We were thinking about "the gods" just a few days ago. How we see just how much power they have. We don’t know why the Israelites were at Mount Carmel. Perhaps the people were desperate and would do almost anything if they thought it would end the drought. Whatever was going to happen up there, it was going to be interesting, and many were there to see it for themselves. Initially, the people did not say a word; they did not commit themselves, one way or the other (v21). It is only after Elijah spells out the challenge that the people openly agree that it is a fair contest (v24).
This is not a conflict so much between Elijah and King Ahab. Despite Ahab is being an exceedingly wicked man, the most wicked king Israel had seen, Elijah’s face-to-face conversation with him is limited.. The real conversation is between Elijah and the Israelites. The Israelites are wavering between Yahweh and Baal, and also between Ahab (and Jezebel) and Elijah. They have been straddling the fence, and it is time for them to commit themselves one way or the other. Pagan theology often welcomes a plurality of gods, but the God of Israel does not. So let the people choose, here and now, whom they will serve.
We are told that Baal was sometimes pictured with a bolt of lightning in his hand: "The people believed Baal to represent the sun-god also and in their epics thought he rode the thunderclouds and sent lightning (as did the Hebrews the LORD, Ps 18:14; 104:3-4).” So, too, we find that God is said to send fire from heaven: "Moses and Aaron then entered into the Tent of Meeting and went out and blessed the people, and the glory of the LORD appeared to all the people. Then fire went out from the presence of the LORD and consumed the burnt offering and the fat parts on the altar, and all the people saw it so they shouted loudly and fell on their faces (Leviticus 9:23-24)".

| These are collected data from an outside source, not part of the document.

DFT results

Formula, Symmetry, Case, Theory, Remark, Result, experiment
TaMo₃Se₇Te, P3m1, at 1.5 GPa, rVV10, without LO-TO splitting, maximum zone-center phonon frequency (no LO-TO splitting) 322 1/cm, -
TaMnTe4, P2/m, -, r2SCAN+rVV10, -, mean Ta-site bond distance (CN = 6) 2.784 Å, -
NaLiH₄O₂BrI, Pm, at 2 GPa, DFT (r2SCAN), -, total (electronic + ionic) dielectric constant 9, -
Ni₆GeSi₂, P6̄, -, hybrid DFT (HSE06), -, N(E) within ~0.2 eV of EF 0.222 states/eV per atom, -
SnPb2O6, C2/m, -, DFT-PBEsol, -, polycrystalline transverse sound velocity 1.930 km/s; ΘD (elastic) 267.0 K, -
CaVO3, R-3c, -, DFT (r2SCAN), -, heat of formation -3.0 eV atom⁻¹, -
CaBiO₂I, I4mm, -, hybrid DFT (HSE06), -, calculated smallest direct gap 3.159 eV; median energy of optical transitions 7.260 eV, -
LaBiAl₂O₆, R3, -, SevenNet-l3i5 (machine-learned potential), -, average volume per atom 11 Å^3/atom, -
MoNi2Al3, P4/mmm, -, DFT-PBEsol, -, N(E) within ~0.2 eV of EF 0.480 states/eV per atom; GH 74.48 GPa; E_Hill 196.3 GPa; C11 265.2 GPa; C12 135.4 GPa; C13 150.8 GPa, -
ordered Sn₀.₃₇₅Si₀.₁₂₅Ge₀.₅, Cm, at 2 GPa, DFT-PBEsol, -, N(E) within ~0.2 eV of EF 0.118 states/eV per atom, -
Li₂BaTiO₄, I4̄2m, -, MACE-MPA-0 (machine-learned potential), -, C44 27.31 GPa; Poisson's ratio (Hill) 0.302; polycrystalline longitudinal sound velocity 5.370 km/s; polycrystalline transverse sound velocity 2.859 km/s; ΘD (elastic) 396.9 K, -
RhAuAg₄, Pmmm, -, DFT (r2SCAN), -, heat of formation 0.1 eV atom⁻¹, -
ordered Sn₀.₅Si₂.₅As₄, Pm, -, r2SCAN+SOC, -, average volume per atom 24 Å^3/atom, -
Sr₂AuAs, R3̄m, -, rMS-RPBEl, -, electron effective mass m* 0.26 m_0, -
LaRhAs, I4₁md, -1.5% (001) biaxial strain, DFT (r2SCAN), without LO-TO splitting, maximum zone-center phonon frequency (no LO-TO splitting) 241 1/cm, -
TaIr, Cmcm, -, RPA@r2SCAN, -, total energy with respect to the P4/mmm structure 10.16 meV/atom, -
ordered AlP₀.₅Sb₀.₅, R3m, at 1 GPa, DFT (LDA), -, calculated smallest direct gap 0.486 eV, -
Cu₂B₂SSe₃, C2, -, PET-MAD-S 1.6 (machine-learned potential), -, heat of formation -0.3 eV atom⁻¹, -
HfPdNi, I4mm, -, AM05, -, heat of formation -0.6 eV atom⁻¹, -
ZnMg₃S₃Se, R3m, +1% (112̄0) biaxial strain, DFT (r2SCAN), -, average volume per atom 23 Å^3/atom, -
In₅P₂As₂Sb, R3m, -, r2SCAN+SOC, -, average volume per atom 29 Å^3/atom, -
Na2Mg2SbP, P4mm, 1 + 1 superlattice, DFT (r2SCAN), -, average volume per atom 24 Å^3/atom, -
Hf₂Si₃C₄Ge, R3m, at 6 GPa, PET-OMat-S (machine-learned potential), -, minimum optical phonon frequency ω_min at the Γ point (imaginary modes negative) 40.19 1/cm, -
BaSrCl4, P4/nmm, 2 + 2 superlattice, PET-MAD-S 1.6 (machine-learned potential), -, heat of formation -2.9 eV atom⁻¹, -
c-boron arsenide, -, "uniaxially strained by +2% along [001], zero transverse strain", hybrid DFT (HSE06), -, calculated energy band gap 1.7 eV, unstrained BAs (F-43m): band gap = 1.8 eV (approximate value)
Mg₂La₃Ag, P4/mmm, -, DFT-PBEsol, -, N(E) within ~0.2 eV of EF 1.040 states/eV per atom; GH 18.33 GPa; E_Hill 47.97 GPa; C11 55.00 GPa; C12 40.22 GPa; C13 35.27 GPa, -
Mg2STe, R3m, -, DFT-PBEsol, -, minimum optical phonon frequency ω_min at the Γ point (imaginary modes negative) 57.66 1/cm; orientation-averaged phonon thermal conductivity at 300 K 9.015 W/(m K); κL perpendicular to c at 300 K 10.14 W/(m K); c-axis lattice thermal conductivity at 300 K 6.757 W/(m K); mean κ_lat of the monoisotopic crystal at T = 300 K 9.407 W/(m K), -
niobium gallium carbide MAX phase, -, -, hybrid DFT (HSE06), doubtful: it includes the strain energy of another functional's geometry, heat of formation -0.7 eV atom⁻¹, -
AcCuF₆, C2/m, at 5 GPa, hybrid DFT (HSE06), -, maximum distance from Ac to its first-shell neighbors 2.673 Å; volumetric strain -4.301 %, -
Y₂CoZnC, P4/mmm, -, DFT-PBEsol, -, bulk modulus 112 GPa, -
Hf3C2, R-3m, -, rev-vdW-DF2, -, N(E) within ~0.2 eV of EF 0.491 states/eV per atom, -
BaAl₂C₂, P3̄m1, -, DFT-PBEsol, -, N(E) within ~0.2 eV of EF 0.298 states/eV per atom; GH 83.27 GPa; E_Hill 200.0 GPa; C11 219.7 GPa; C12 52.31 GPa; C13 50.92 GPa, -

First-principles data

Cd4Hg2S3TeSe2 (Cm, no. 8) (-1.2% biaxial strain in the (001) plane) was studied in PBEsol (remark: without LO-TO splitting), where its top zone-centre optical mode equals 286 cm-1. CuSc2CrO6 (C2/m) was studied in SOGGA (remark: doubtful), where its average volume per atom equals 11 Å³ per atom. Within PBEsol, Rb2Pt3Te4 (Fmmm) is found to have a minimum optical phonon frequency ω_min at the Γ point (imaginary modes negative) of 37.71 cm-1. PtTe2 (P-3m1) (+0.5% uniaxial strain along [11-20]) was studied in PBEsol, where its DOS within ~0.2 eV of E_F equals 0.416 states/eV per atom, its mean Fermi velocity ⟨v_F⟩ equals 5.801 10⁵ m/s, its strain energy per atom equals 0.196 meV/atom and its uniaxial tensile stress (negative in compression) equals 0.601 GPa. Ag3Zn2Al (Cmmm, no. 65) was studied in SG4, where its enthalpy of formation equals -0.1 eV per atom. Within GFN1-xTB (tight binding), Al3P2As (I-4m2, no. 119) is found to have a bulk elastic modulus of 69 GPa. B4CO4 (I-4, no. 82) (at 10 GPa) was studied in HSE06, where its calculated smallest valence-to-conduction band gap at the same k-point equals 7.391 eV. GeSSe (I2_12_12_1, no. 24) was studied in LDA (remark: doubtful: it relaxed to a cell whose proportions differ from the given one's by over 8%), where its bulk elastic modulus equals 24 GPa. EuMg6In2 (P4/mmm) was studied in HSE06, where its average volume per atom equals 26 Å³ per atom. Within r2SCAN, AlInGaBAs4 (Pm, no. 6) (remark: doubtful) is found to have a harmonic mean of the directional hole effective masses of 0.149 m_e. TiAuAl (Immm, no. 71) was studied in vdW-DF-cx, where its DOS within ~0.2 eV of E_F equals 0.876 states/eV per atom. Within r²SCAN+rVV10, Ti6BSi2 (P-62m, no. 189) is found to have an enthalpy of formation of -0.7 eV per atom. Pb4SSe2Te (Cmmm, no. 65) was studied in LDA, where its minimum optical phonon frequency ω_min at the Γ point (imaginary modes negative) equals 28.62 cm-1. Within HSE06, In2B3As2Sb3 (Imm2, no. 44) is found to have an average volume per atom of 22 Å³ per atom. Ag3PdAuSn (P1, no. 1) was studied in PBEsol, where its v_t (polycrystal) equals 1.483 km s⁻¹ and its θ_D from the mean sound velocity equals 194.3 K. Within MS1, TiNb2C2 (Immm) is found to have an enthalpy of formation of -0.6 eV per atom. Within HISS, SrSnO3 (C2/m, no. 12) is found to have a calculated energy band gap of 4.7 eV. Experimentally, SrSnO3 (Pnma) has a band gap of 3.9 eV (powder, 295 K, UV-Vis-NIR reflectance). Within r2SCAN, Rh3Pt3Au2Zn4 (I4/mmm, no. 139) (-2.4% uniaxial strain along [001], other dimensions held) is found to have a ⟨d_NN⟩ of 2.596 angstrom, a shortest Rh–neighbor distance in the first coordination shell of 2.556 angstrom and a longest center-to-vertex distance in the Rh coordination polyhedron of 2.976 angstrom. AgAl4 (R-3m, no. 166) was studied in r²SCAN+rVV10, where its DOS within ~0.2 eV of E_F equals 0.322 states/eV per atom. Cd5SSe3Te (Imm2) was studied in PBEsol, where its enthalpy of formation equals -0.5 eV per atom. Hf2ZnN (P6_3/mmc, no. 194) (at 1.5 GPa) was studied in LDA, where its average volume per atom equals 15 Å³ per atom. Within MS1, AlN (+0.75% shear strain between [0001] and [1-100]) is found to have a calculated smallest valence-to-conduction band gap at the same k-point of 4.811 eV. Measurements on unstrained AlN (P63mc) find a band gap of 6.1 eV (direct). Within HSE06, InCdBiCl6 (P312, no. 149) (remark: doubtful) is found to have a harmonic mean of the directional hole effective masses of 1.924 m_e. ZnTiGa2 (P4/mmm, no. 123) (on the lattice of MgTiGa2) was studied in LDA, where its calculated energy band gap equals 0.0 eV. CaZnAuAl (Cmc2_1, no. 36) was studied in r²SCAN+SOC, where its average volume per atom equals 20 Å³ per atom. Within HSEsol, Pd2CuSn4 (R-3m, no. 166) is found to have a DOS within ~0.2 eV of E_F of 0.283 states/eV per atom. Ca2Li2HfSe5 (C2/m, no. 12) was studied in MACE-MPA-0+D3(BJ) (machine-learned potential), where its average volume per atom equals 22 Å³ per atom. BiSbO4 (I4_1/a, no. 88) was studied in PET-MAD-S 1.6 (machine-learned potential) (remark: without LO-TO splitting), where its top zone-centre optical mode equals 701 cm-1. Measurements on BiSbO4 (C2/c) find a highest zone-centre phonon of 783 cm⁻¹ (powder, Raman). Within HSE06, RbKS5 (Cm, no. 8) is found to have a calculated energy band gap of 2.6 eV. Within HSE06, Ba2CuO2Br (R-3m) is found to have a calculated energy band gap of 3.9 eV. Pb3SnS2Se2 (Cmmm) (at 6 GPa) was studied in HSE06, where its calculated energy band gap equals 0.0 eV. Within PBEsol, ordered ScSb0.25As0.75 (Pm-3m, no. 221) is found to have a VRH shear modulus G of 49.83 GPa, an E_VRH of 125.1 GPa, a max. Γ phonon freq. (computed cell) of 295.0 cm-1, a ΔE_mix vs. Fm-3m ScSb and Fm-3m ScAs of 50.99 meV/atom, a Voigt-Reuss-Hill Poisson ratio ν_VRH of 0.255 and a longitudinal sound velocity v_l (polycrystalline) of 5.412 km s⁻¹.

Q: What does r²SCAN give for a neutral N interstitial in Ti2CrCN2 in Immm (30-atom cell, from the pure elements)?
A: The energy of formation is 3.66 eV.

Task: estimate the r²SCAN result for a lead substitutional on thallium (PbTl) in PdAgTl2Cl6 in Fm-3m (substituted fraction x = 1/8) (remark: doubtful).
Answer: substitution energy 0.01 eV

Q: What does MGGAC give for the (100) surface of RbO4Br in Pnma (film thickness 4.7 Å)?
A: The ionization potential is 8.18 eV.

Q: What does rev-vdW-DF2 give for Fe substituting for Si in Mn3Si in Fm-3m (1 in 8) (remark: doubtful)?
A: The N(E) within ~0.4 eV of EF is 1.032 states/eV per atom, the DOS spin polarization near EF is 67.56 %, the total magnetic moment per cell is 11.95 μB and the largest single-site spin moment (m_max) is 2.486 μB.

Q: What does HISS give for the (010) surface of Ba3MoO6 in C2/m (film thickness 6.0 Å) (remark: doubtful: it includes the strain energy of another functional's geometry)?
A: The specific surface energy is 0.56 J m⁻².

Q: What does r²SCAN give for the (110) surface of Y2TeSe in P4mm (5.8 Å film) (remark: doubtful)?
A: The WF is 3.12 eV.

Task: estimate the LDA result for N substituting for O (2-fold site) in CsFeS2O8 in P-3 (12.5% N) (remark: not the ground state).
Answer: total magnetic moment per cell 4 μB and largest single-site spin moment (m_max) 3.377 μB

Q: What does r²SCAN give for a boron substitutional on carbon (BC) in BaCF in C2/m (substituted fraction x = 1/8)?
A: The substitution energy is 2.39 eV.

Task: estimate the PBEsol+D3(BJ) result for Bi substituting for Sn (site 1 of 2) in Sn3SiO8 in Immm (1 in 9).
Answer: computed largest spacing between adjacent energy levels near the Fermi level 0.575 eV and computed energy gap between occupied and unoccupied states 0.000 eV

Task: estimate the HSE06 result for the (101) surface of Mg4GaSn in P4/mmm (film thickness 15.2 Å).
Answer: WF 3.69 eV

Q: What does r²SCAN give for the (110) surface of Sc8C2O in C2/m (16.8 Å film)?
A: The mean nearest-neighbour distance is 2.210 Å, the film thickness measured between the outermost atomic centers is 15.68 Å and the shortest interatomic distance is 2.116 Å.

Task: estimate the HSE06 result for neutral scandium on the manganese site (ScMn) in thiospinel Sc2MnS4 (periodic cell with 28 atoms) (remark: not the ground state; doubtful: the moment doesn't fit the electron count, so bands are partly filled on this k-mesh).
Answer: computed largest spacing between adjacent energy levels near the Fermi level 2.113 eV, computed energy gap between occupied and unoccupied states 0.000 eV, total magnetic moment per cell 15.25 μB and largest single-site spin moment (m_max) 4.452 μB

Q: What does PBEsol give for TaNbN2 in P-3m1?
A: The N(E) within ~0.4 eV of EF is 0.286 states/eV per atom.

Task: estimate the PBEsol+D3(BJ) result for a slab model of the (110) surface of HgTl (ca. 11 Å thick, outermost mercury exchanged for lithium) (remark: doubtful).
Answer: N(E) within ~0.2 eV of EF 0.412 states/eV per atom

Task: estimate the r²SCAN result for the (10-10) surface of α2-Ti3Al (film thickness 4.9 Å).
Answer: computed band gap Eg 0.00 eV
When bulk Ti3Al (P63/mmc) is measured, the band gap is 0 eV (metallic, no gap).

Task: estimate the PBEsol result for a copper substitutional on silver (CuAg) in K3Ag2F7 in Ccce (substituted fraction x = 1/4) (remark: doubtful).
Answer: total magnetic moment per cell 0.742 μB and largest single-site spin moment (m_max) 0.720 μB

Q: What does PBEsol give for a (100) film of Ti5Sn (about 8 Å thick, with Hf for the outermost Ti)?
A: The N(E) within ~0.2 eV of EF is 1.116 states/eV per atom.

Q: What does PBEsol give for a rhodium substitutional on cobalt (Rh_Co) in VCo3 in Pm-3m (substituted fraction x = 1/24)?
A: The substitution energy is -0.04 eV.

Q: What does PBEsol+DMFT give for neutral nickel on the silicon site (NiSi) in SrNi3Si2 in P6_3/mmc (periodic cell with 36 atoms)?
A: The largest long-lived d-shell local moment in the paramagnetic state is 0.155 μB and the largest instantaneous d-shell magnetic moment is 1.012 μB.

Q: What does HISS give for an iron substitutional on titanium (FeTi) (site 2 of 2) in Zr4Ti3N7 in P-1 (substituted fraction x = 1/6)?
A: The largest single-site spin moment (m_max) is 3.514 μB.

Q: What does PBEsol+D3(BJ) give for a potassium substitutional on bismuth (KBi) in rhombohedral Bi2Se3 in R-3m (substituted fraction x = 1/14) (remark: doubtful: it includes the strain energy of another functional's geometry)?
A: The substitution energy is 0.20 eV.

Task: estimate the HSEsol result for 6H-Ba4Ta2O9 in P6_3/m.
Answer: computed largest spacing between adjacent energy levels near the Fermi level 5.645 eV and computed energy gap between occupied and unoccupied states 5.645 eV

Q: What does HISS give for MgZn3O4 in I4/mmm?
A: The computed band gap Eg is 4.19 eV.
In the lab, Mg0.25Zn0.75O (alloy, wurtzite, P63mc) shows a band gap of 3.8 eV (film, 300 K, optical absorption).

Task: estimate the MS1 result for MnNi3TeSe3 in R3m (remark: doubtful: it includes the strain energy of another functional's geometry).
Answer: formation energy referenced to the P-43m phases of MnNi3Se4 and MnNi3Te4 12.73 meV per atom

I wonder how many people really expected to see fire? If anyone did, they were disappointed. Around noon, Elijah began to call attention to the failure of these prophets and their god.
Donald Wiseman notes:
Elijah’s taunt is that Baal was acting in a merely human manner. He uses terms known to the people from the Ugaritic Baal myths. Was the god musing on the action to take (deep in thought)? Had he gone aside to answer the call of nature? Or had he left on a journey with Phoenician merchants? Was Baal asleep as Yahweh was not (Ps. 121:3-4)? The practice of self-inflicted wounds to arouse a deity’s pity or response is attested in Ugarit when men ‘bathed in their own blood like an ecstatic prophet.
What a pathetic “god” this Baal is! Elijah was brutal in his attack, but this was no time for subtlety. Either their “god” was God, or he was not. If he was not available at a critical time like this, then he could never be counted on; he should never be trusted, and especially if the God of Israel did respond.
These false prophets think that there is some merit in shedding blood. They have not been able to get their god’s attention in any other way, and so they begin to mutilate their bodies with swords and spears, as though the sight of blood will finally arouse Baal. It is not the blood that men shed that counts; it is only the blood which the Son of God shed on man’s behalf. It is Jesus’ shed blood which should get our attention.
I think the people are looking on all the time that Elijah is rebuilding his altar. Twice Elijah instructs them to pour more water on the sacrifice. It is his way of proving that what happens next is of God and God alone. Elijah prays that God will hear his prayer so that the people will know that Lord alone is God, and so that his people will worship Him alone. He prays that the people will see that he has done all these things at the Lord’s command. He does not pray specifically for Ahab to turn, but rather generally, that this people will hear and turn. He prays that they will know that it is God who has turned their hearts toward Him. Almost immediately, it would seem, God did respond. He sent fire from heaven that consumed the bull and the wood, and the stones, the dust, and the water. The fire consumed everything.
God had won. The people not only reached the right conclusion, they acted on it as they should have. They fell on their faces, acknowledging, “The LORD, is the true God! The LORD is the true God!” (v39). In all the excitement of the contest on Mount Carmel, we almost forget about the rain!
These events follow on the exact same point we saw yesterday: If my people…
Israel’s sin resulted in divine discipline—God ceased to give rain. The confrontation on Mount Carmel, then, was designed to turn Israel away from her idolatry and back to God, in order that God might once again send the rains. It was God who brought them to repentance. It was not Israel that was seeking God; it was God who was seeking Israel, as always.
There is a final lesson here concerning prayer. Prayers to the wrong god are futile. Success praying does not necessarily depend on numbers, fervency, frequency or fame. It is much more about the righteousness of one who prays (James 5:13-18).